During a spirited discussion in our office last week, the question was asked “What if someone just has crappy ethics? Is there any hope of improvement or are you just out of luck because they just can’t change?”
This question challenged me because for a number of years I thought that you are either ethical or you are not. My views on the importance of decisive action on ethical problems have not changed. However, for the past several weeks I have been teaching a Saturday morning college course on ethics. Through this course I have been reacquainted with Socrates, Plato and Aristotle in the last few months, so when the ‘crappy ethics’ questions came up…I found it to be perfect timing!
“Neither by nature, then, nor contrary to nature do the virtues arise in us; rather we are adapted by nature to receive them, and are made perfect by habit.”
According to this quote, we can grow and expand in our virtuous behavior through habit. It might also provide more hope for the ethically challenged. It also sheds additional light on why virtuous leaders are so important. Leaders help to establish guidelines not only by words, but by their actions. They also serve as examples to help “perfect by habit” good choices and virtuous behavior in the workplace.

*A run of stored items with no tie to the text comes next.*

Simulation summary

We ran PBE0-D3(BJ)//ωB97X-D3(BJ) on the gas-phase dissociative ionization e⁻ + Zn(OtBu) → Zn⁺ + OtBu + 2 e⁻ (remark: not checked against measurements) and found that its thermodynamic threshold (T = 0 K) is 10.52 eV.
When the gas-phase dissociative ionization e⁻ + GaMe(SH) → GaMe⁺ + SH + 2 e⁻ is calculated with B2GP-PLYP-D3(BJ)//ωB97X-D3(BJ) (remark: not checked against measurements), the thermodynamic threshold (T = 0 K) is 9.81 eV.
We ran PBE0-D3(BJ)//ωB97X-D3(BJ) on the gas-phase dissociative electron attachment e⁻ + Ru(cod)(CO)3 → Ru(cod)(CO)2⁻ + CO (cod: 1,5-cyclooctadiene) (remark: not checked against measurements) and found that its thermodynamic threshold (T = 0 K) is 0.37 eV.
When the gas-phase dissociative electron attachment e⁻ + Ir(thd)(CO) → Ir(CO)⁻ + thd (thd: 2,2,6,6-tetramethyl-3,5-heptanedionato) is calculated with r²SCAN-D4//ωB97X-D3(BJ) (remark: not checked against measurements), the thermodynamic threshold (T = 0 K) is 2.56 eV.
We ran ωB97M-V//ωB97X-D3(BJ) on dissociative electron ionisation of an isolated WF₃ molecule into WF₂⁺, atomic fluorine and 2 outgoing electrons (remark: not checked against measurements; a ground state's spin is unsure) and found that its thermodynamic threshold (T = 0 K) is 13.86 eV.
We ran B2GP-PLYP-D3(BJ)//ωB97X-D3(BJ) on the gas-phase dissociative electron attachment e⁻ + GaMe(OMe) → Ga(OMe) + CH3⁻ (remark: not checked against measurements) and found that its thermodynamic threshold (T = 0 K) is 0.91 eV.
When the gas-phase dissociative electron attachment e⁻ + Ni(EtCp)H → NiH + EtCp⁻ is calculated with r²SCAN-D4//ωB97X-D3(BJ) (remark: not checked against measurements), the thermodynamic threshold (T = 0 K) is 1.47 eV.
When the gas-phase dissociative ionization e⁻ + InH(OMe) → InH⁺ + OCH3 + 2 e⁻ is calculated with CCSD(T)//ωB97X-D3(BJ) (remark: not checked against measurements), the thermodynamic threshold (T = 0 K) is 9.86 eV.
When the gas-phase dissociative ionization e⁻ + Ga(allyl)Me2 → GaMe2 + allyl⁺ + 2 e⁻ is calculated with CCSD(T)//ωB97X-D3(BJ) (remark: not checked against measurements), the thermodynamic threshold (T = 0 K) is 10.74 eV.
When the gas-phase dissociative ionization e⁻ + ZnEtI → ZnI + C2H5⁺ + 2 e⁻ is calculated with B2GP-PLYP-D3(BJ)//ωB97X-D3(BJ) (remark: not checked against measurements), the thermodynamic threshold (T = 0 K) is 10.84 eV.
When the gas-phase dissociative ionization e⁻ + Ru(allyl)(CO)2 → Ru(CO)2 + allyl⁺ + 2 e⁻ is calculated with B2GP-PLYP-D3(BJ)//ωB97X-D3(BJ) (remark: not checked against measurements), the thermodynamic threshold (T = 0 K) is 11.07 eV.
We ran PBE0-D3(BJ)//ωB97X-D3(BJ) on the gas-phase electron-impact dissociative ionization e + GeH₃(OH) → GeH₃⁺ + OH + 2e (remark: not checked against measurements) and found that its thermodynamic threshold (T = 0 K) is 12.10 eV.
When the gas-phase dissociative electron attachment e⁻ + SnH3Ph → SnH3 + Ph⁻ is calculated with r²SCAN-D4//ωB97X-D3(BJ) (remark: not checked against measurements), the thermodynamic threshold (T = 0 K) is 2.15 eV.
When the gas-phase dissociative ionization e⁻ + CH3F → CH3⁺ + F + 2 e⁻ is calculated with r²SCAN-D4//ωB97X-D3(BJ), the thermodynamic threshold (T = 0 K) is 14.67 eV.
We ran B2GP-PLYP-D3(BJ)//ωB97X-D3(BJ) on the gas-phase dissociative ionization e⁻ + Hf(NMe2) → Hf + NMe2⁺ + 2 e⁻ (remark: not checked against measurements; an atom's spin-orbit lowering may be too small; a ground state's spin is unsure; the ion is taken intact, though it has a lower isomer) and found that its thermodynamic threshold (T = 0 K) is 12.84 eV.
We ran ωB97M-V//ωB97X-D3(BJ) on the gas-phase dissociative ionization e⁻ + SiMeI2 → SiMeI⁺ + I + 2 e⁻ (remark: not checked against measurements) and found that its thermodynamic threshold (T = 0 K) is 10.06 eV.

Parents, like leaders, are also instruments of influence for virtuous behavior, and just like leaders, sometimes have to take decisive action when a problem presents itself. One of the most painful examples of this for me was when my son, then 12 years old, did something that I found distressing. One day I was returning home, and just as my car rounded the corner near my house, my eyes locked on an odd site—my son dropping something down the sewer grate in the street while watching my car. Guilt was written all over his face, and somehow I knew I was not going to be happy with the explanation of what I just witnessed.
When we both came inside I asked what he had tossed down the sewer. He struggled to offer a plausible explanation, which fell short of believable. I asked him to empty his backpack and sure enough there was a new cassette, which he confessed, he had stolen from a large store near our home. The item discarded in the sewer was the security cover.
My initial reaction was disbelief, then anger and eventually profound embarrassment that a child of mine could do such a thing…I mean, I was speaking on ethics back then too! I evaluated the best course of action. I quickly put him in the car, walked him into the store, and asked for the manager. I had my son tell the manager what he did. The manager asked me what I would like to have happen, and I told him to treat my son like any other shoplifter. He lectured my son for a while, told him he would not call the police this time, but that he was banned from the store for the next year.
So, how does this relate to the question about “crappy ethics?” Well, thanks to Aristotle I can now consider that practice makes perfect, even in ethics. ” Luckily for a great many of us, work and home tends to provide ample opportunity for practice!